Growing Your Career as a Data Scientist

How to Become a Data Scientist

Posted by RICKY on December 23, 2019

img

Data Science is getting faster every day. There are huge prospects in data engineering, data research, data visualization, machine learning, etc. However, there is a huge gap between industry demand and skilled people.

What is a Data Scientist?

Data scientists do many of the same things as data analysts, but they also need to build machine learning/deep learning models to make accurate predictions about the future trend based on historical data. A data scientist often has more freedom to pursue their own ideas and do experiments to find interesting patterns and trends in the past data to generate revenue or avoid the business from losing money.

How to Become a Data Scientist?

I’ve seen a lot (of people) want to become a Data Scientist, but 60% of people start to give up when they on the learning track. Firstly, all data science learners need to develop persistence in learning.

Second, you need to get started to prepare the required technical skills.
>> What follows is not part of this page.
2.203], [6.152, 3.552, 2.203], [7.69, 6.215, 2.203], [6.152, 1.776, 2.826], [7.69, 4.44, 2.826], [9.227, 7.103, 2.826], [9.227, 1.776, 2.826], [10.765, 4.44, 2.826], [12.303, 7.103, 2.826], [3.076, 1.776, 2.826], [4.614, 4.44, 2.826], [6.152, 7.103, 2.826], [6.152, 1.78, 4.724], [7.686, 4.437, 4.723], [9.226, 7.109, 4.72], [9.226, 1.772, 4.716], [10.77, 4.435, 4.72], [12.305, 7.104, 4.72], [3.076, 1.775, 4.717], [4.618, 4.437, 4.724], [6.148, 7.103, 4.716], [7.688, 0.89, 5.355], [9.226, 3.546, 5.347], [10.765, 6.214, 5.342], [1.538, 0.886, 5.347], [3.086, 3.543, 5.359], [4.615, 6.211, 5.355], [4.612, 0.899, 5.358], [6.15, 3.55, 5.38], [7.685, 6.216, 5.347], [10.763, 6.212, 7.218], [7.679, 6.219, 7.226], [9.227, 3.537, 7.226], [1.538, 0.884, 7.232], [4.611, 0.906, 7.247], [3.093, 3.537, 7.247], [4.613, 6.209, 7.244], [7.685, 0.887, 7.245], [6.152, 3.55, 7.281], [9.216, 5.318, 7.815], [3.067, 5.309, 7.836], [6.132, -0.001, 7.837], [1.547, 2.665, 7.846], [13.839, 7.987, 7.843], [3.085, 0.002, 7.85], [7.696, 2.661, 7.893], [6.155, 5.331, 7.893], [4.626, 2.667, 7.976], [9.239, 5.329, 9.667], [3.05, 5.27, 9.718], [6.092, 0.002, 9.72], [1.555, 2.64, 9.738], [3.068, 0.016, 9.744], [13.833, 7.983, 9.737], [6.166, 5.356, 9.798], [7.724, 2.656, 9.8], [4.654, 2.682, 9.95], [10.747, 6.202, 10.303], [1.535, 0.882, 10.336], [7.645, 0.835, 10.349], [4.55, 6.198, 10.35], [9.297, 3.564, 10.4], [7.739, 6.257, 10.41], [3.056, 3.512, 10.511], [4.573, 0.882, 10.519], [6.232, 3.598, 10.546], [12.06, 6.949, 11.887], [9.505, 5.471, 12.2], [2.603, 1.491, 12.262], [9.349, 2.897, 12.281], [7.192, 6.634, 12.295], [2.656, 4.281, 12.342], [5.036, 0.166, 12.354], [4.969, 5.429, 12.383], [7.217, 1.546, 12.393], [7.101, 4.07, 12.41], [0.444, 0.232, 12.508], [10.762, 6.194, 14.333], [10.695, 3.461, 14.434], [8.382, 7.461, 14.448], [3.792, 2.159, 14.529], [3.801, 4.742, 14.524], [6.083, 0.76, 14.532], [1.506, 0.786, 14.54], [8.421, 4.769, 14.545], [13.011, 7.462, 14.555], [6.075, 6.18, 14.575], [8.376, 2.176, 14.586], [6.078, 3.455, 14.594], [9.555, 1.461, 16.697], [11.841, 5.469, 16.649], [4.926, 1.463, 16.701], [7.244, 5.46, 16.696], [4.925, 6.75, 16.695], [2.62, 2.756, 16.647], [9.551, 6.74, 16.626], [7.234, 2.759, 16.706], [4.922, 4.173, 16.705], [2.648, 0.18, 16.683], [9.563, 4.178, 16.662], [7.233, 0.182, 16.689], [3.774, 3.455, 18.836], [6.086, 7.453, 18.834], [8.398, 3.463, 18.833], [10.698, 7.452, 18.83], [3.771, 6.161, 18.833], [1.476, 2.177, 18.832], [8.406, 6.171, 18.824], [6.085, 2.172, 18.846], [8.39, 0.743, 18.837], [10.706, 4.745, 18.83], [3.779, 0.742, 18.839], [6.083, 4.746, 18.843], [7.245, 1.462, 20.981], [9.551, 5.458, 20.992], [2.626, 1.461, 20.98], [4.932, 5.458, 20.995], [11.855, 6.742, 20.989], [9.552, 2.749, 20.985], [7.24, 6.74, 20.988], [4.934, 2.751, 20.983], [2.626, 4.178, 20.994], [0.316, 0.175, 20.982], [7.243, 4.175, 20.992], [4.934, 0.175, 20.985], [10.696, 3.46, 23.147], [13.018, 7.449, 23.146], [6.082, 3.459, 23.136], [8.404, 7.447, 23.135], [10.726, 6.154, 23.158], [8.405, 2.17, 23.131], [6.086, 6.172, 23.16], [3.771, 2.173, 23.112], [6.103, 0.732, 23.112], [8.392, 4.742, 23.15], [1.463, 0.751, 23.121], [3.764, 4.747, 23.168]]}, "structure_relaxed_in_r2scan": {"lattice_angstrom": [[9.227, 0.0, 0.0], [4.614, 7.991, 0.0], [-2.663, -1.188, 40.281]], "species": ["Ti", "Si", "Si", "Si", "Si", "Si", "Si", "Si", "Ti", "Ti", "Si", "Ti", "Si", "Si", "Si", "Si", "Ti", "Si", "Si", "Ti", "Ti", "Si", "Ti", "Si", "Si", "Si", "Si", "Si", "Si", "Si", "Si", "Si", "Si", "C", "C", "C", "C", "C", "C", "C", "C", "C", "Si", "Si", "Si", "Si", "Si", "Si", "Si", "Si", "Si", "C", "C", "C", "C", "C", "C", "C", "C", "C", "Si", "Si", "Si", "Si", "Si", "Si", "Si", "Si", "Si", "C", "C", "C", "C", "C", "C", "C", "C", "C", "Si", "Si", "Si", "Si", "Si", "Si", "Si", "Si", "Si", "C", "C", "C", "C", "C", "C", "C", "C", "C", "Si", "Si", "Si", "Si", "Si", "Si", "Si", "Si", "Si", "C", "C", "C", "C", "C", "C", "C", "C", "C", "Si", "Si", "Si", "Si", "Si", "Si", "Si", "Si", "Si", "C", "C", "C", "C", "C", "C", "C", "C", "C", "Si", "Si", "Si", "Si", "Si", "Si", "Si", "Si", "Si", "C", "C", "C", "C", "C", "C", "C", "C", "C", "Si", "Si", "Si", "Si", "Si", "Si", "Si", "Si", "Si", "C", "C", "C", "C", "C", "C", "C", "C", "C", "Si", "Si", "Si", "Si", "Si", "Si", "Si", "Si", "Si", "C", "C", "C", "C", "C", "C", "C", "C", "C", "Ti", "Ti", "Ti", "Si", "Si", "Si", "Si", "Ti", "Ti", "Si", "Si", "Si", "Ti", "Ti", "Si", "Si", "Si", "Si", "Si", "Ti", "Si", "Si", "Ti", "Ti", "Ti", "Ti", "Ti", "Si", "Si", "Si", "Si", "Si", "Si", "Si", "Si", "Ti", "Ti", "Ti", "Ti", "Si", "Si", "Si", "Si", "Si", "Si", "Si", "Si", "Ti", "Ti", "Ti", "Ti", "Si", "Si", "Si", "Si", "Si", "Si", "Si", "Si", "Ti", "Ti", "Ti", "Ti", "Si", "Si", "Si", "Si", "Si", "Si", "Si", "Si"], "cartesian_positions_angstrom": [[7.596, 2.627, -15.096], [5.274, 1.336, -14.981], [9.904, 3.911, -15.019], [12.204, 7.908, -15.042], [9.911, 1.345, -15.028], [7.618, 5.351, -15.039], [5.28, 3.921, -15.051], [12.203, 5.33, -14.975], [2.984, 2.633, -14.888], [9.91, 6.619, -14.922], [7.624, 7.92, -14.894], [5.307, 6.633, -14.917], [6.509, 2.002, -12.957], [8.701, 3.257, -12.959], [11.095, 7.413, -12.79], [4.278, 3.261, -12.752], [11.046, 4.625, -12.802], [8.729, 5.829, -12.753], [1.699, 2.019, -12.706], [8.764, 0.604, -12.913], [6.428, 4.65, -12.927], [4.031, 5.869, -12.79], [4.174, 0.647, -12.641], [6.507, 7.35, -12.682], [7.64, 2.634, -10.49], [10.72, 7.914, -10.426], [4.518, 2.668, -10.414], [9.185, 5.337, -10.387], [1.533, 2.608, -10.369], [6.092, 5.336, -10.427], [4.601, 7.926, -10.42], [7.571, 7.922, -10.356], [3.008, 5.275, -10.373], [6.103, 3.514, -9.82], [7.636, 0.858, -9.824], [4.551, 0.852, -9.86], [9.187, 3.524, -9.821], [10.717, 6.188, -9.712], [3.027, 3.519, -9.691], [7.636, 6.176, -9.711], [1.479, 0.849, -9.694], [4.552, 6.173, -9.74], [7.657, 0.867, -7.905], [6.12, 3.53, -7.905], [4.573, 0.864, -7.903], [9.193, 3.53, -7.896], [10.734, 6.196, -7.842], [3.044, 3.532, -7.832], [7.653, 6.191, -7.85], [1.501, 0.861, -7.841], [4.577, 6.191, -7.862], [6.116, 1.752, -7.279], [7.658, 4.41, -7.257], [9.188, 1.761, -7.256], [9.194, 7.092, -7.245], [12.274, 7.091, -7.244], [3.05, 1.749, -7.24], [4.592, 4.417, -7.241], [10.727, 4.417, -7.234], [6.117, 7.077, -7.229], [6.132, 1.763, -5.366], [7.672, 4.423, -5.357], [9.209, 7.098, -5.35], [9.204, 1.768, -5.357], [10.743, 4.427, -5.346], [12.287, 7.097, -5.351], [3.063, 1.761, -5.348], [4.602, 4.427, -5.35], [6.132, 7.089, -5.344], [7.672, 0.881, -4.724], [9.21, 3.54, -4.718], [10.75, 6.207, -4.721], [1.52, 0.88, -4.722], [3.061, 3.541, -4.721], [4.596, 6.204, -4.717], [4.601, 0.879, -4.718], [6.138, 3.538, -4.724], [7.675, 6.203, -4.722], [7.69, 0.888, -2.832], [9.227, 3.552, -2.832], [10.765, 6.215, -2.832], [1.538, 0.888, -2.832], [3.076, 3.552, -2.832], [4.614, 6.215, -2.832], [4.614, 0.888, -2.832], [6.152, 3.552, -2.832], [7.69, 6.215, -2.832], [0.0, 0.0, -2.209], [1.538, 2.664, -2.209], [3.076, 5.327, -2.209], [3.076, 0.0, -2.209], [4.614, 2.664, -2.209], [6.152, 5.327, -2.209], [6.152, 0.0, -2.209], [7.69, 2.664, -2.209], [9.227, 5.327, -2.209], [0.0, 0.0, -0.315], [1.538, 2.664, -0.315], [3.076, 5.327, -0.315], [3.076, 0.0, -0.315], [4.614, 2.664, -0.315], [6.152, 5.327, -0.315], [6.152, 0.0, -0.315], [7.69, 2.664, -0.315], [9.227, 5.327, -0.315], [7.69, 0.888, 0.315], [9.227, 3.552, 0.315], [10.765, 6.215, 0.315], [1.538, 0.888, 0.315], [3.076, 3.552, 0.315], [4.614, 6.215, 0.315], [4.614, 0.888, 0.315], [6.152, 3.552, 0.315], [7.69, 6.215, 0.315], [7.69, 0.888, 2.203], [9.227, 3.552, 2.203], [10.765, 6.215, 2.203], [1.538, 0.888, 2.203], [3.076, 3.552, 2.203], [4.614, 6.215, 2.203], [4.614, 0.888, 2.203], [6.152, 3.552, 2.203], [7.69, 6.215, 2.203], [6.152, 1.776, 2.826], [7.69, 4.44, 2.826], [9.227, 7.103, 2.826], [9.227, 1.776, 2.826], [10.765, 4.44, 2.826], [12.303, 7.103, 2.826], [3.076, 1.776, 2.826], [4.614, 4.44, 2.826], [6.152, 7.103, 2.826], [6.149, 1.78, 4.724], [7.686, 4.438, 4.725], [9.225, 7.11, 4.722], [9.225, 1.773, 4.718], [10.768, 4.436, 4.723], [12.302, 7.104, 4.72], [3.075, 1.776, 4.717], [4.614, 4.438, 4.723], [6.148, 7.104, 4.716], [7.685, 0.89, 5.353], [9.226, 3.547, 5.348], [10.762, 6.216, 5.345], [1.537, 0.888, 5.346], [3.082, 3.544, 5.357], [4.612, 6.213, 5.349], [4.61, 0.899, 5.358], [6.148, 3.551, 5.374], [7.685, 6.218, 5.344], [10.757, 6.215, 7.227], [7.679, 6.225, 7.226], [9.226, 3.539, 7.232], [1.538, 0.887, 7.232], [4.608, 0.908, 7.251], [3.089, 3.539, 7.249], [4.609, 6.213, 7.237], [7.68, 0.892, 7.243], [6.149, 3.552, 7.278], [9.209, 5.32, 7.825], [3.065, 5.312, 7.837], [6.129, 0.002, 7.843], [1.546, 2.663, 7.854], [13.837, 7.992, 7.838], [3.08, 0.006, 7.858], [7.694, 2.665, 7.887], [6.153, 5.341, 7.873], [4.62, 2.67, 7.96], [9.235, 5.335, 9.681], [3.054, 5.281, 9.722], [6.095, 0.013, 9.732], [1.546, 2.649, 9.746], [3.067, 0.014, 9.754], [13.818, 7.99, 9.722], [6.161, 5.358, 9.771], [7.706, 2.672, 9.798], [4.651, 2.688, 9.937], [10.74, 6.207, 10.312], [1.519, 0.878, 10.36], [7.644, 0.848, 10.347], [4.551, 6.209, 10.346], [9.29, 3.567, 10.396], [7.724, 6.257, 10.413], [3.054, 3.529, 10.506], [4.574, 0.888, 10.512], [6.217, 3.619, 10.497], [12.048, 6.905, 11.927], [9.503, 5.468, 12.218], [2.668, 1.528, 12.271], [9.372, 2.892, 12.307], [7.213, 6.663, 12.351], [2.596, 4.307, 12.345], [5.045, 0.147, 12.385], [5.0, 5.392, 12.355], [7.279, 1.493, 12.422], [7.137, 4.034, 12.488], [0.529, 0.277, 12.442], [10.78, 6.202, 14.334], [10.705, 3.45, 14.44], [8.397, 7.452, 14.478], [3.826, 2.161, 14.51], [3.795, 4.753, 14.486], [6.07, 0.784, 14.53], [1.534, 0.786, 14.539], [8.402, 4.743, 14.536], [13.048, 7.493, 14.496], [6.092, 6.196, 14.564], [8.414, 2.18, 14.597], [6.074, 3.45, 14.617], [9.568, 1.452, 16.706], [11.851, 5.457, 16.631], [4.937, 1.461, 16.692], [7.244, 5.454, 16.696], [4.931, 6.755, 16.667], [2.641, 2.744, 16.64], [9.576, 6.729, 16.629], [7.258, 2.753, 16.71], [4.92, 4.169, 16.723], [2.644, 0.153, 16.682], [9.565, 4.159, 16.652], [7.244, 0.161, 16.665], [3.783, 3.441, 18.839], [6.096, 7.444, 18.827], [8.412, 3.45, 18.831], [10.71, 7.439, 18.821], [3.78, 6.144, 18.833], [1.484, 2.157, 18.834], [8.407, 6.153, 18.826], [6.095, 2.146, 18.841], [8.402, 0.74, 18.835], [10.724, 4.742, 18.829], [3.792, 0.745, 18.831], [6.094, 4.747, 18.844], [7.254, 1.452, 20.979], [9.557, 5.446, 20.985], [2.627, 1.441, 20.975], [4.938, 5.44, 20.996], [11.867, 6.742, 20.972], [9.558, 2.742, 20.972], [7.248, 6.728, 20.975], [4.942, 2.745, 20.972], [2.63, 4.148, 20.975], [0.32, 0.15, 20.978], [7.252, 4.153, 20.98], [4.941, 0.147, 20.963], [10.686, 3.45, 23.119], [13.035, 7.427, 23.141], [6.095, 3.442, 23.11], [8.397, 7.445, 23.113], [10.721, 6.134, 23.146], [8.413, 2.148, 23.153], [6.097, 6.154, 23.164], [3.764, 2.152, 23.093], [6.119, 0.732, 23.094], [8.392, 4.738, 23.144], [1.463, 0.738, 23.154], [3.773, 4.746, 23.152]]}}], "notes_on_the_results": {"notes": ["the chemical potentials given are in the middle of the range that the two crystals allow; the search could add or remove atoms at those, as if from a reservoir, and the interface energy includes what that gained; had the two crystals been their only source, with pure elements left over, the same cells would give about 2.5 J/m², or less if those elements reacted in turn"]}, "run_times": ["structure search with the learned potential PET-MAD, 3 runs (188 to 257 atoms): 1,266 to 1,609 s each on 16 vCPUs (AMD EPYC).", "r²SCAN relaxation in our DFT code, 2 runs (197 to 257 atoms): 118 to 482 s each on 16 vCPUs (AMD EPYC, Intel Xeon).", "r²SCAN single point in our DFT code (197 atoms): 1,134 s on 16 vCPUs (Intel Xeon).", "r²SCAN single point in our DFT code (257 atoms): 266 s on 16 vCPUs (AMD EPYC)."]}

I have listed the skills of data science I have learned in the past 2 years. You may feel crazy when you starting to look at those skills. But trust me, you can learn all of that and be a great Data Scientist like me.
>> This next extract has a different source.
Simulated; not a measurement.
{"formula": "In2BP3O12", "space_group": "P6_3/m", "property": "relaxed structure and ground state", "method": {"name": "SCAN", "program": "VASP 6.6.1", "in_general": "The crystal is relaxed with density functional theory in VASP, a plane-wave PAW code, using SCAN, a meta-GGA functional, with spin. DFT starts from a learned potential's guess (PET-MAD or PET-OMat) where that lies near the starting structure, and from the starting structure too where the guess goes far. A few collinear magnetic orders are tried wherever a moment survives, and the relaxation keeps the starting symmetry unless such an order lowers it. All this is at 0 K, for perfectly ordered crystals, without zero-point energy, spin–orbit coupling, a Hubbard U or long-range dispersion forces. VASP gives the energies, forces and stresses, and our own optimiser moves the atoms and the cell, with the stress corrected for the finite cutoff."}, "values": {"volume_Å3_per_atom": 12.53, "density_g_per_cm3": 3.87, "formation_energy_eV_per_atom": -2.337, "band_gap_eV": 4.81, "least_direct_gap_eV": 4.81, "magnetic_order": "none"}, "structure": {"cell": {"a": 8.183, "c": 7.776}, "sites": [["In", "4f", "1/3", "2/3", 0.0444], ["B", "2a", 0, 0, 0.25], ["P", "6h", 0.3496, 0.0415, 0.25], ["O", "6h", 0.0625, 0.1882, 0.25], ["O", "6h", 0.1241, 0.5132, 0.25], ["O", "12i", 0.1539, 0.7357, 0.5862]], "relaxed_in": "SCAN", "starting_structure": "a measured one from the Crystallography Open Database", "before_relaxation": {"space_group": "P6_3/m", "cell": {"a": 8.17, "c": 7.737}, "sites": [["In", "4f", "1/3", "2/3", 0.0442], ["B", "2a", 0, 0, 0.25], ["P", "6h", 0.3506, 0.0417, 0.25], ["O", "6h", 0.0611, 0.188, 0.25], ["O", "6h", 0.1251, 0.5137, 0.25], ["O", "12i", 0.1539, 0.7338, 0.5866]]}}, "measured": ["Measured at an unlisted temperature: a = 8.170 Å and c = 7.737 Å (Zhang et al., Journal of Solid State Chemistry, 2010; COD 1563587). The relaxed volume is 0.8% larger. In the measured cell, the relaxed fractional coordinates put every atom within 0.02 Å of its measured place."], "notes_on_the_results": {"notes": ["Relaxed In₂BP₃O₁₂: space group P6_3/m, 36 atoms in the primitive cell, 12.53 Å³ per atom, 3.87 g/cm³", "Neighbours: In has 6 O (3 at 2.08 and 3 at 2.22 Å) [InO₆ octahedron, angles 74 to 98°]. B has 3 O at 1.36 Å. P has 4 O (2 at 1.51, 1 at 1.54 and 1 at 1.59 Å). O1 has 1 B at 1.36 Å and 1 P at 1.59 Å (B–O–P 133°). O2 has 1 P at 1.54 Å and 2 In at 2.22 Å. O3 has 1 P at 1.51 Å and 1 In at 2.08 Å (P–O–In 141°). The shortest In–In distance is 3.20 Å.", "Formation energy: −2.337 eV per atom, from tetragonal In (space group I4/mmm), α-rhombohedral B (space group R-3m), black P (space group Cmce; measured enthalpies usually start from red P or else from white P, which lies higher) and O₂ molecules.", "Magnetism: no moments survive from a start with parallel spins.", "Band gap (SCAN): 4.81 eV, direct, at Γ."]}, "run_times": {"this_calculation": ["The learned potential PET-MAD, first guess at the structure, which DFT may not use (36 atoms): 11 s on 4 vCPUs (AMD EPYC).", "VASP, SCAN single point (36 atoms, 3×3×3 k-mesh, spin-polarised, light settings): 17 min on 4 vCPUs (Intel Xeon).", "VASP, SCAN single point (36 atoms, 4×4×4 k-mesh): 5.6 min on 16 vCPUs (Intel Xeon).", "The learned potential PET-OMat, finite-difference Hessian to precondition DFT's relaxation (36 atoms): 14 s on 4 vCPUs (AMD EPYC).", "VASP, SCAN relaxation (36 atoms, 3×3×3 k-mesh, 4 steps): 9.7 min on 16 vCPUs (AMD EPYC).", "VASP, SCAN single point with band energies (36 atoms, 3×3×3 k-mesh, bands at 51 k-points): 16 min on 16 vCPUs (Intel Xeon).", "Together these used 9.5 vCPU-hours."]}}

Machine Learning Essentials:

  • Regression Models: Logistic Regression, Polynomial Regression, Stepwise, Ridge, Lasso, ElasticNet
  • Classification Model: Naive Bayes, Decision trees, Random Forests, XG Boost, GBDT, AdaBoost, SVM, KNN, LDA
  • Unsupervised Learning: Hierarchical Clustering, K-means Clustering, PCA and SVD (Dimensionality Reduction)
  • Deep Learning: Neural Networks, CNN, RNN, Graph Neural Network (GNN)

    Python Packages: 

    Numpy, Pandas, Scipy, Seaborn, Matplotlib, Plotly, Keras, Scikit-learn, NLTK, PyTorch, Beautiful Soup, WordCloud, TensorFlow, Flask, SQLAlchemy

    BI Tools/Big Data Tools: 

    Tableau, Microsoft Power BI, MicroStrategy, Dash, R-Shiny, Spark (SparkSQL, Spark MLlib, Spark Streaming, Spark GraphX), Hadoop, MapReduce, Hive

    Programming Languages: 

    Python2.7/3, R, SQL, Linux Shell (CentOS), Markdown

    Database: 

    MySQL, SQL Server, Oracle, PostgreSQL, MongoDB

    Infrastructure: 

    Docker, AWS, Microsoft Azure, Git, Bitbucket, Databricks

Data Science Learning Path

Let’s start to learn based on your background. If you have programming experience, you can start to learn the statistic and machine learning. I recommend you to check Udacity free online courses. Data Science Free Online Courses

If you have no experience in programming and statistic. Don’t worry! Let’s start with the basic probability theory and statistical learning - The Elements of Statistical Learning. This is a very good book I have used before. After getting knowledge from basic mathematics. You can start to work on some data preprocessing projects. For example, you can extract data from Twitter using the Twitter API. Then you can start to clean data, clean outliers, deal with missing values, select feature and build a simple prediction model to predict the tweets forwarding times. Don’t be hurry in making the progress, because patience is the law of progress, so take your time. After you get into the Data Science world, make sure you keep learning every day. For example, you should know the basic usage of NoSQL database(MongoDB), Data Visualization Tools(Tableau, PowerBI) and RESTful APIs(Flask, Django). The last important thing is reading Blogs Towards Data Science! The full-stack Data Scientist not only can build the machine learning model but also can deploy the final model as an API. By deploying on the web, users everywhere can make requests to your URL to get predictions.

Closing

This is only a very traditional learning path of growing your career as a Data Scientist. I would like to share more of my Data Science experiences in the future. If you have any feedback or critiques, please feel free to share them with me. Thanks!